Joby’s Q4 2025: More Progress, More Cash, and a Very Real 2026 Launch Clock
Joby Aviation’s fourth quarter 2025 update reads like a company moving from “can we prove this works?” to “how fast can we scale it without breaking anything important.” The Santa Cruz-based eVTOL (electric vertical takeoff and landing) developer reported a major step-up in FAA certification momentum, laid out concrete early-operations plans for 2026, and reinforced its balance sheet with a war chest that most startups can only hallucinate about.
On certification, Joby said it logged a record 18-point increase in FAA progress within Stage 4 (Testing & Analysis), a meaningful signal that review work is moving, not just engineering slides. The company also noted its first FAA-conforming aircraft for Type Inspection Authorization (TIA) is expected to fly soon, and that all aircraft required for TIA are now in production. In plain English: the hardware and the paperwork are starting to converge.
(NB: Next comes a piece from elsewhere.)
Within SevenNet-l3i5 (machine-learned potential), a neutral vacancy on the zirconium sublattice in monoclinic C3 Hf2 Zr1 (C2/m, no. 12) (pure-element reservoirs, 24-atom supercell) is found to have a formation energy of 7.99 eV. Neutral magnesium on the nickel site in cubic Al1 Mg1 Ni1 Ru1 (F4̄3m, no. 216) (pure-element reservoirs, 32-atom supercell) was studied in mBEEF (remark: doubtful: it includes the strain energy of another functional's geometry), where its formation energy equals 1.15 eV. tetragonal Cs3 O4 Pt1 (I4/mmm, no. 139) was studied in MACE-MPA-0 (machine-learned potential), where its bulk modulus B equals 33 GPa. Within OFR2, bismuth at the silicon position in wurtz-stannite Ag₂CdSiS₄ (1 of 4 replaced) is found to have a calculated widest band gap in the vicinity of the Fermi level of 1.002 eV and a calculated HOMO-LUMO energy gap ΔE_HL of 0.053 eV. Experiment gives undoped Ag2CdSiS4 (Pmn21) a band gap of 2.56 eV (powder, diffuse reflectance). Within r2SCAN meta-GGA, bromine at the sulfur position (site 1 of 3) in orthorhombic germanium disulfide (GeS₂) (Fdd2, no. 43) (1 of 24 replaced) is found to have a lattice constant a of 11.84 Å, a lattice parameter b of 23.04 Å, a length of lattice vector c of 7.073 Å, an average distance from the dopant site to its 2 nearest neighbors of 2.760 Å and a per-atom volume change ΔV/V_0 of -4.290 %. Within DFT (PBEsol), the (100) surface plane of orthorhombic Hf1 P1 Te1 (Immm, no. 71) (10.8 Å thick) is found to have an E_surf of 1.34 J/m². Mercury at the cadmium position (site 3 of 3) in monoclinic ordered Cd₀.₆Zn₀.₄S₀.₆Te₀.₄ (Cm, no. 8) (1 of 9 replaced) was studied in SOGGA, where its substitutional energy equals 0.71 eV. Within optB88-vdW, a free-standing 2D crystal of rhombohedral Pt1 S1 Se1 (R3̄m, no. 166) (2L) is found to have an ionisation energy of 6.15 eV. Within HSE06+D3, CuAlTe2 (Pm) (remark: doubtful) is found to have a calculated minimum direct band gap of 1.437 eV. Experimentally, CuAlTe2 (I-42d) has a band gap of 2.06 eV (approximate). A neutral vacancy on the silicon sublattice (7-fold site) in hexagonal Si3 Ti2 (P6₃/mmc, no. 194) (supercell of 40 atoms, under silicon-rich conditions) was studied in mBEEF (remark: doubtful: it includes the strain energy of another functional's geometry), where its formation energy equals 2.25 eV. Within DFT (PBEsol), orthorhombic N1 Sc3 Zn1 (Cmcm, no. 63) is found to have a lowest zone-center optical phonon frequency (negative if imaginary) of 98.07 1/cm. tetragonal Ge1 Mn2 Ni1 (P4/mmm, no. 123) was studied in BEEF-vdW, where its electronic DOS in a window of about ±0.4 eV centered on the Fermi energy equals 0.925 states/eV per atom, its degree of spin polarisation around E_F equals -34.89 % and its maximum site-projected spin moment equals 2.881 μ_B. A neutral Li vacancy (site 2 of 6) in Li6CuB4O10 (P1) (42-atom cell) was studied in DFT (PBEsol), where its total magnetization of the cell equals 1 μ_B and its maximum site-projected spin moment equals 0.461 μ_B. Within HSE06 hybrid DFT, trigonal ordered Ga₀.₅Al₀.₅As (P3m1, no. 156) is found to have a calculated widest band gap in the vicinity of the Fermi level of 1.706 eV and a calculated HOMO-LUMO energy gap ΔE_HL of 1.706 eV. Within r2SCAN meta-GGA, a neutral vacancy on the germanium sublattice (site 1 of 4) in tetragonal ordered Ge₀.₈₇₅Si₀.₁₂₅ (P4̄m2, no. 115) (supercell of 32 atoms, under silicon-rich conditions) (remark: doubtful) is found to have a formation energy of 3.18 eV. A (11-20) film of La2Zr3Zn2 (about 8 Å thick (on the ordered crystal's own axes)) was studied in BEEF-vdW, where its WF equals 3.52 eV. Within r2SCAN meta-GGA, the (112̄0) surface plane of rhombohedral ordered In₀.₂₅Al₀.₇₅As₀.₅Sb₀.₅ (R3m, no. 160) (4.3 Å thick) is found to have an ionisation energy of 5.51 eV. Within vdW-DF2, orthorhombic Pd5 Pt3 Ru1 (Imm2, no. 44) (remark: doubtful) is found to have an electronic DOS in a window of about ±0.4 eV centered on the Fermi energy of 1.506 states/eV per atom, a maximum site-projected spin moment of 1.990 μ_B and a formation energy referenced to the I4/mmm phases of RuPt₈ and RuPd₈ of -23.37 meV/atom. Within r2SCAN+rVV10, neutral lithium in an interstitial position in monoclinic Cr2 O8 Rb1 Sc1 (C2/m, no. 12) (cell size N_atoms = 36) is found to have a total magnetization of the cell of 1 μ_B and a maximum site-projected spin moment of 0.765 μ_B. The (100) surface plane of orthorhombic Al2 Cu1 Pd6 (Fmmm, no. 69) (4.0 Å thick) was studied in DFT (PBEsol), where its WF equals 5.10 eV. Within GW (G0W0@r2SCAN), demicheleite-(Cl) (BiSCl) (Pnma) is found to have a calculated widest band gap in the vicinity of the Fermi level of 2.715 eV and a calculated HOMO-LUMO energy gap ΔE_HL of 2.715 eV. As measured, it has a band gap of 1.89 eV (SbSI type). Within HSE06 hybrid DFT, the (11-20) surface of RaGaAs (P3m1) (13.1 Å film) is found to have a calculated electronic band gap of 0.40 eV. The (001) surface plane of monoclinic S2 Se2 Y3 (C2/m, no. 12) (20.4 Å thick) was studied in BEEF-vdW, where its WF equals 4.04 eV. Within r2SCAN meta-GGA, the (100) surface plane of tetragonal lithium hexafluoroplatinate(IV) (Li₂PtF₆) (P4₂/mnm, no. 136) (7.0 Å thick) (remark: doubtful: the gap is so narrow that the bands may be crossed or inverted) is found to have a calculated minimum direct band gap of 0.044 eV.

Commercially, Joby continues to point to 2026 as the year passengers get on board. The company expects its first passenger operations in Dubai in 2026 and also anticipates early U.S. operations through the White House-backed eVTOL Integration Pilot Program. Joby also highlighted integration work that will let riders book trips through the Uber app, aiming for a frictionless “walk out your door, fly, finish the trip” experience.
Manufacturing scale is the other loud theme. Joby signed an agreement to acquire a manufacturing facility near Dayton, Ohio, described as 700,000+ square feet, to support a plan to double production capacity to four aircraft per month in 2027 (up from two per month). They also said hiring is underway to support round-the-clock operations.
Financially, Joby reported Q4 revenue of $30.8 million and a net loss of $121.5 million (with operating expenses of $237.6 million and adjusted EBITDA loss of $154.1 million). For the full year 2025, revenue totaled $53.4 million and net loss was $929.8 million, reflecting the heavy lift of certification, manufacturing buildout, and operating the acquired Blade passenger business.
Joby ended Q4 with $1.41B in cash, cash equivalents, and marketable securities, and then added approximately $1.2B in net proceeds from equity and convertible debt offerings completed after quarter-end. The company also guided to full-year 2026 revenue of $105M-$115M and projected first-half 2026 cash use of $340M-$370M (excluding a one-time Ohio building purchase).